• **Supplied text**:
As was the custom in those early days, the boy was given a team of oxen and Father came to Goshen driving those oxen over the sand hills. The team was given to him by his foster father. He and some of his neighbors built his home out of white adobe. My grandparents lived on a farm between Palmyra and Spanish Fork. The schooling I had was all in Goshen. I went through the seventh grade.
My Mother and Father weren't very well off. They had to work very hard for a living. They had a family of six boys. Dad had to work at the mines in Eureka. He worked there in the winter time and I remember him going over to Payson.
The first grain I remember being cut on my Dad's place was cut by hand with a cradle, an implement similar to a scythe. Each whack made a bundle and then it was bound by hand. He and my cousin (who was older than I) bought a reaper. Then they bought a deering binder with a bundle carrier attached to it. I remember two women doing the gleaning in the field.
I remember the first washing machine that my Mother had. It was an old "Western" washing machine. It turned over back and forth, just over and over and over - back and forth. He bought one and brought it home as a surprise for Mother. She was quite surprised about that. It was new and it was the first washing machine that she ever owned. She had washed on the washboard all the time before that. I don't remember what she used for soap. I don't remember anything about the soap.

• **Exercise details**: According to the supplied text on early family life in Goshen, what material was used to build the father's home?

• **Source information**:
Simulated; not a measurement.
{"formula": "NaBeVO4", "space_group": "I-4", "property": "spin–orbit splittings at the band edges", "method": {"name": "r²SCAN with spin–orbit coupling", "program": "dft", "known_error": "In our tests on 11 semiconductors with no atom heavier than tellurium, r²SCAN's split-off energies were typically 5% under the measured ones (in Carrier and Wei, arXiv:cond-mat/0403409), while its gaps are usually too narrow, and its spin splittings have had only one test against measurement (Sakano et al., arXiv:1205.3005)."}, "notes": ["The bands, and so the gap, were made self-consistent with spin–orbit coupling, with no atom moved.", "Coordinates of k are in the reciprocal axes of the conventional cell.", "The remaining notes are on the crystal's structure and ground state.", "In a chromate or an alkali metal's vanadate, the gap in r²SCAN can be too wide, as four were by 15 to 23% in our tests."], "structure": {"cell": {"a": 4.905, "c": 7.45}, "sites": [["Na", "2a", 0, 0, 0], ["Be", "2c", 0, 0.5, 0.25], ["V", "2b", 0, 0, 0.5], ["O", "8g", 0.1291, 0.2585, 0.3719]], "relaxed_in": "r²SCAN", "starting_structure": "a calculated one from the Alexandria database"}, "values": {"r²SCAN_gap_without_the_coupling_eV": 4.04, "r²SCAN_gap_with_the_coupling_eV": 4.03, "valence_top_at": "Γ", "conduction_bottom_at": "near k = (0, 0, 0.67)", "valence_spin_splitting_meV": 0, "valence_spin_splitting_coefficient_α_eV_Å": "under 0.05", "conduction_spin_splitting_meV": 0}, "ground_state": {"method": "r²SCAN", "program": "dft", "energy_above_hull_meV_per_atom": 15, "magnetic_order": "none"}, "notes_on_the_results": {"notes": ["Without the coupling, neither edge is a threefold level that lies clear of the other bands, so no split-off energy is given.", "Spins at the valence edge: the band's two branches lie within 1 meV of each other. Near Γ they have no splitting that is linear in k, or one with a coefficient under 0.05 eV Å.", "Spins at the conduction edge: the band's two branches lie within 1 meV of each other. The edge is a valley away from the k-points at which time reversal makes them meet, so it has no linear coefficient."]}, "run_times": {"this_property": ["r²SCAN+SOC single point with band energies (7 atoms, 5×5×5 k-mesh, with a search for the band edges over many further k-points): 7 s on 16 vCPUs (Intel Xeon)."]}}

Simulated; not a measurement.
{"formula": "Mn2SiO4", "space_group": "Pnma", "property": "sound speeds, the Debye temperature, and rough estimates of the thermal conductivity", "method": {"name": "Christoffel's equation for sound, starting from the crystal as relaxed in r²SCAN+rVV10", "program": "dft", "run_in": "r²SCAN+rVV10", "by_quantity": ["Debye temperature, longitudinal speed of sound, transverse speed of sound: r²SCAN+rVV10, from the elastic constants"], "in_general": "The elastic constants, from strained cells in the ground state's own method, give the speeds and the Debye temperature. Cahill's model gives the conductivity of a glass, and Slack's formula a rough one for the crystal, with no scattering calculated and the anharmonicity guessed from Poisson's ratio. In our test on 51 measured crystals, with r²SCAN's elastic constants, Slack's was typically off by a factor of 2.6, either way. The ground state's own program gives the stresses. Our own scripts fit the elastic constants to them, and apply the published formulas."}, "structure": {"cell": {"a": 10.467, "b": 6.233, "c": 4.882}, "sites": [["Mn", "4a", 0, 0, 0], ["Mn", "4c", 0.2183, 0.25, 0.4834], ["Si", "4c", 0.4028, 0.25, 0.9266], ["O", "4c", 0.0478, 0.25, 0.7114], ["O", "4c", 0.4063, 0.25, 0.2583], ["O", "8d", 0.165, 0.5402, 0.2853]], "relaxed_in": "r²SCAN+rVV10", "starting_structure": "a measured one from the Crystallography Open Database"}, "values": {"longitudinal_sound_speed_of_a_polycrystal_in_km/s": 6.95, "shear_sound_speed_of_a_polycrystal_in_km/s": 3.51, "Debye_mean_of_the_sound_speeds_in_km/s": 3.91, "highest_sound_speed_in_any_direction_in_km/s": 7.85, "lowest_sound_speed_in_any_direction_in_km/s": 3.16, "acoustic_impedance_of_a_polycrystal_in_MRayl": 29.3, "Debye_temperature_from_the_elastic_constants_in_K": 518, "least_lattice_thermal_conductivity_at_300_K_by_Cahill's_model_in_W/(m_K)": 1.24, "lattice_thermal_conductivity_at_300_K_by_Slack's_formula_in_W/(m_K)": 2.6}, "notes_on_the_results": {"notes": ["Sound, from the elastic constants by the DFT code's r²SCAN+rVV10: in a polycrystal 6.95 km/s lengthwise and 3.51 in shear, from a bulk modulus of 134 GPa, a shear modulus of 51.9 GPa and a density of 4.21 g/cm³. Its acoustic impedance is 29.3 MRayl.", "The three waves' speeds in km/s are 6.27, 3.60 and 3.16 along a; 7.22, 3.48 and 3.16 along b; 7.85, 3.60 and 3.48 along c. Over all directions they range from 3.16 to 7.85.", "Debye temperature: 518 K, from a mean speed of 3.91 km/s, which is over the single crystal's directions and weights the slowest waves most.", "Cahill's model gives 1.24 W/(m K) at 300 K for the conductivity that its lattice would have as a glass, which is roughly the least that it could have.", "Slack's formula gives 2.6 W/(m K) at 300 K, for 28 atoms in the primitive cell and a Grüneisen parameter of 1.97, which is only guessed from Poisson's ratio, 0.33. No scattering of phonons was calculated."]}, "run_times": {"this_calculation": ["r²SCAN+rVV10 relaxation in a fixed cell for the elastic constants, 7 runs (28 atoms, 60 k-points, spin-polarised): from 59 s (3 steps) to 3.5 min (6 steps) on 16 vCPUs, summing to 15 min."]}}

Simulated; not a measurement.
{"formula": "MgPd2Sb2", "space_group": "Pmmn", "property": "band gap", "method": {"name": "HSE06, without phonons or spin–orbit coupling", "program": "dft", "known_error": "In our tests HSE06 closed several narrow gaps, of up to 0.3 eV, and an optical one of 0.75 eV. A zero can also be false where the real crystal has a lower symmetry."}, "structure": {"origin_choice": 2, "cell": {"a": 4.516, "b": 4.649, "c": 9.734}, "sites": [["Mg", "2a", 0.25, 0.25, 0.1718], ["Pd", "2b", 0.25, 0.75, 0.3337], ["Pd", "2b", 0.25, 0.75, 0.9915], ["Sb", "2a", 0.25, 0.25, 0.4882], ["Sb", "2a", 0.25, 0.25, 0.8378]], "relaxed_in": "r²SCAN", "starting_structure": "a calculated one from the Alexandria database"}, "values": {"band_gap_eV": 0.0, "band_gap_with_spin_orbit_eV": null}, "ground_state": {"method": "r²SCAN", "program": "dft", "energy_above_hull_meV_per_atom": 119, "band_gap_eV": 0.0, "band_gap_with_spin_orbit_eV": 0.0, "magnetic_order": "none"}, "notes_on_the_results": {"notes": ["HSE06 with spin–orbit coupling wasn't run, since so plain a metal would have no gap with it either."]}, "run_times": {"this_property": ["HSE06 single point with band energies (10 atoms, 72 k-points, bands at 11 k-points): 57 s on 16 vCPUs (Intel Xeon)."]}}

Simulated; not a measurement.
{"formula": "Pt5Ag4", "space_group": "I4/mmm", "property": "plasma frequency and Fermi velocity", "method": {"name": "r²SCAN", "program": "The DFT code and BoltzTraP2 26.3.1", "known_error": "In our tests on 28 metals, its plasma frequencies missed the measured ones by 13% in the median and were mostly too high, most of all in the magnets Fe and FeSn, at 1.7 and 2.6 times the measured."}, "notes": ["BoltzTraP2 interpolated the bands from 150 irreducible k-points. The sums over the Fermi surface are at 300 K, without spin–orbit coupling. The plasma frequency is Drude's, unscreened. All electrons are taken to have one mean free path λ, which isn't calculated. Correlations that make electrons heavier are left out."], "structure": {"cell": {"a": 8.555, "c": 3.928}, "sites": [["Pt", "2a", 0, 0, 0], ["Pt", "8h", 0.3344, 0.3344, 0], ["Ag", "8i", 0.3322, 0, 0]], "relaxed_in": "r²SCAN", "starting_structure": "a calculated one from the Alexandria database"}, "values": {"plasma_frequency_eV": 4.98, "rms_fermi_velocity_1e5_m_per_s": 6.0, "resistivity_times_mean_free_path_1e-16_ohm_m2": 12.5, "lowest_plasma_frequency_eV": 4.65, "highest_plasma_frequency_eV": 5.59, "resistivity_times_mean_free_path_along_best_axis_1e-16_ohm_m2": 10.6, "resistivity_times_mean_free_path_along_worst_axis_1e-16_ohm_m2": 13.8}, "ground_state": {"method": "r²SCAN", "program": "dft", "energy_above_hull_meV_per_atom": 73, "magnetic_order": "none"}, "notes_on_the_results": {"notes": ["The plasma frequency is 4.65 eV in the ab plane and 5.59 along c, with a root mean square of 4.98. On their own k-mesh, these sums have 0.42 states per eV and atom at the Fermi level.", "The resistivity times λ is 13.8 × 10⁻¹⁶ Ω m² in the ab plane and 10.6 along c, with a harmonic mean of 12.5.", "The remaining notes are on the crystal's structure and ground state.", "Spin–orbit coupling takes the ground state's density of states at the Fermi level from 0.44 to 0.55 per eV per atom."]}, "run_times": {"this_property": ["r²SCAN single point with band energies (9 atoms, 320 k-points, bands at 78 k-points): 22 s on 4 vCPUs (Intel Xeon).", "r²SCAN single point with band energies, 2 runs (9 atoms, 320 k-points): 13 s (bands at 150 k-points) and 29 s (bands at 320 k-points) on 16 vCPUs (Intel Xeon).", "BoltzTraP2, band interpolation and Boltzmann transport, 2 runs (9 atoms, 7 bands): 13 s (78 irreducible k-points) and 14 s (150 irreducible k-points) on 4 vCPUs (AMD EPYC).", "Together these used 14 vCPU-minutes."]}}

• **Output for this exercise**: White adobe.